Fighting that uneasy feeling
It is the early afternoon when someone raps on your back door.
It is strange to have someone calling on you this early, but nevertheless you open the door, coming face-to-face with a young man. He looks innocent enough and asks for a donation.
He is in the middle of some rough times, and needs to be able to pay a bill.
You don’t have any money you say, but there are a couple of bags of bottles and cans in the basement the man can have. They might not pay the bill, but it is a start.
As the man takes the cans from your basement, something shakes you about the young man.
An uneasy feeling is starting to form in the pit of your stomach. You know, the one you get when someone is behind you or it seems like you’re being watched.
For no reason at all, you start to suspect the man of something.
Fast-forward 10 minutes and the exchange ends. The man is long gone and you’re left to enjoy an afternoon cup of tea with cream crackers lathered with some butter. Still, that feeling has not left you. In fact, it will stay with you the rest of evening and into the morning. Doubt creeps into your mind as questions start popping up. Who was the man? What did he really want? Was there some other point to his visit? From that point on, every creek of a floorboard or stray headlight causes you to second glance.
It is a common feeling to have when you feel you’re personal space has been violated. Every one is suspicious and you can’t check the locks enough times.
One can only imagine what those three in St. John’s are feeling when they turn the light off at night, or those who were the victims of home invasions in Carbonear a couple of months ago.
There are more than just physical or material scars for the victims of a theft. There is a mental aspect to it as well.
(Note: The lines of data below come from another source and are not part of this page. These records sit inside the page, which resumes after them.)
ML estimates for materials that may not exist:

Q: What does ML-r2SCAN give for crystalline Pt3Ni deposited on amorphous HfO2 (remark: a learned potential made the glass; this method failed a lab check)?
A: The effective metal work function is 5.19 eV.

Q: What does ML-r2SCAN give for Nb3Pd deposited on amorphous HfO2 (remark: a learned potential made the glass; this method failed a lab check)?
A: The effective metal work function is 3.85 eV.

Q: What does ML-r2SCAN give for largely disordered LaMo on amorphous ZrO2 (remark: a learned potential made the glass; this method failed a lab check)?
A: The effective metal work function is 3.50 eV.

Q: What does ML-r2SCAN give for IrCa on amorphous ZrO2 (remark: a learned potential made the glass; this method failed a lab check)?
A: The effective metal work function is 3.59 eV.

Task: estimate the ML-r2SCAN result for Y3Au deposited on amorphous ZrO2, with 4.5 interfacial O atoms per nm² (remark: a learned potential made the glass; this method failed a lab check).
Answer: effective metal work function 3.49 eV

Q: What does ML-r2SCAN give for MgW on amorphous ZrO2 (remark: a learned potential made the glass; this method failed a lab check)?
A: The effective metal work function is 3.54 eV.

Q: What does ML-r2SCAN give for crystalline Ta3ZrN4 on amorphous Al2O3 (remark: a learned potential made the glass; this method failed a lab check)?
A: The effective metal work function is 4.69 eV.

Task: estimate the ML-r2SCAN result for largely disordered Cd3Mo deposited on amorphous ZrO2 (remark: a learned potential made the glass; this method failed a lab check).
Answer: effective metal work function 3.89 eV

Task: estimate the ML-r2SCAN result for NbSi3 on amorphous SiO2 (remark: a learned potential made the glass; this method failed a lab check).
Answer: effective metal work function 4.31 eV

Task: estimate the ML-r2SCAN result for crystalline W3Os deposited on amorphous HfO2, with 7 interfacial O atoms per nm² (remark: a learned potential made the glass; this method failed a lab check).
Answer: effective metal work function 4.69 eV

Task: estimate the ML-r2SCAN result for Ti deposited on amorphous SiO2 (remark: a learned potential made the glass; this method failed a lab check).
Answer: effective metal work function 3.75 eV

Task: estimate the ML-r2SCAN result for crystalline Ir3Pb on amorphous Al2O3 with 2 O/nm² between them (remark: a learned potential made the glass; this method failed a lab check).
Answer: effective metal work function 5.15 eV

Q: What does ML-r2SCAN give for HfV deposited on amorphous HfO2, with 2 interfacial O atoms per nm² (remark: a learned potential made the glass; this method failed a lab check)?
A: The effective metal work function is 3.56 eV.

Q: What does ML-r2SCAN give for Sr3Ru on amorphous Al2O3 (remark: a learned potential made the glass; this method failed a lab check)?
A: The effective metal work function is 3.25 eV.

Task: estimate the ML-r2SCAN result for V3Fe deposited on amorphous HfO2 (remark: a learned potential made the glass; this method failed a lab check).
Answer: effective metal work function 3.80 eV

Q: What does ML-r2SCAN give for crystalline Hf3CaN4 deposited on amorphous HfO2 (remark: a learned potential made the glass; this method failed a lab check)?
A: The effective metal work function is 3.36 eV.

Task: estimate the ML-r2SCAN result for Zn3Co deposited on amorphous SiO2 (remark: a learned potential made the glass; this method failed a lab check).
Answer: effective metal work function 3.93 eV

Q: What does ML-r2SCAN give for crystalline HfAlC2 deposited on amorphous Al2O3 (remark: a learned potential made the glass; this method failed a lab check)?
A: The effective metal work function is 3.64 eV.

Q: What does ML-r2SCAN give for crystalline Ti3ZrC4 on amorphous Al2O3 with 4.5 O/nm² between them (remark: a learned potential made the glass; this method failed a lab check)?
A: The effective metal work function is 3.68 eV.

Q: What does ML-r2SCAN give for crystalline Ni3W deposited on amorphous HfO2 (remark: a learned potential made the glass; this method failed a lab check)?
A: The effective metal work function is 4.30 eV.

Task: estimate the ML-r2SCAN result for AlAg deposited on amorphous HfO2 (remark: a learned potential made the glass; this method failed a lab check).
Answer: effective metal work function 3.51 eV

Task: estimate the ML-r2SCAN result for crystalline W3NbC4 deposited on amorphous HfO2 (remark: a learned potential made the glass; this method failed a lab check).
Answer: effective metal work function 4.17 eV

Q: What does ML-r2SCAN give for Ti3Pd on amorphous Al2O3 (remark: a learned potential made the glass; this method failed a lab check)?
A: The effective metal work function is 3.81 eV.

Task: estimate the ML-r2SCAN result for Bi3Pd deposited on amorphous ZrO2, with 7 interfacial O atoms per nm² (remark: a learned potential made the glass; this method failed a lab check).
Answer: effective metal work function 5.09 eV

Q: What does ML-r2SCAN give for HfLa deposited on amorphous SiO2 (remark: a learned potential made the glass; this method failed a lab check)?
A: The effective metal work function is 3.11 eV.

Task: estimate the ML-r2SCAN result for Os3Ru deposited on amorphous HfO2 (remark: a learned potential made the glass; this method failed a lab check).
Answer: effective metal work function 4.38 eV

Task: estimate the ML-r2SCAN result for Pt3Tc deposited on amorphous HfSiO4 (remark: a learned potential made the glass; this method failed a lab check).
Answer: effective metal work function 5.19 eV

Task: estimate the ML-r2SCAN result for crystalline Zr3WN4 deposited on amorphous HfSiO4, with 7 interfacial O atoms per nm² (remark: a learned potential made the glass; this method failed a lab check).
Answer: effective metal work function 4.76 eV

Q: What does ML-r2SCAN give for WSc on amorphous SiO2 (remark: a learned potential made the glass; this method failed a lab check)?
A: The effective metal work function is 3.33 eV.

Task: estimate the ML-r2SCAN result for In3Pd on amorphous SiO2 (remark: a learned potential made the glass; this method failed a lab check).
Answer: effective metal work function 4.03 eV

Task: estimate the ML-r2SCAN result for Nb3Ni on amorphous ZrO2 (remark: a learned potential made the glass; this method failed a lab check).
Answer: effective metal work function 3.95 eV

Q: What does ML-r2SCAN give for crystalline Ta3IrN4 deposited on amorphous HfSiO4 (remark: a learned potential made the glass; this method failed a lab check)?
A: The effective metal work function is 5.06 eV.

The perpetrator thrives on it. They need to see the fear they’ve caused. It is what they get off on. You feel helpless in your own home. Some can compartmentalize and can deal with the crime better, while for others taking back control is the only option.
It would not be possible to begin living life anew if it is not done.
You cannot begin the healing process until you start seizing your old life back.
The above scenario was not a theft or an invasion. In fact, it doesn’t even compare to having your home broken into. But that feeling of unease is the same. It is a notion that can ruin your life or just your evening. Regardless of how severe it is, these people are planting themselves in your life and imprinting a sense of fear.
If you want to return to your some semblance of being, don’t let them.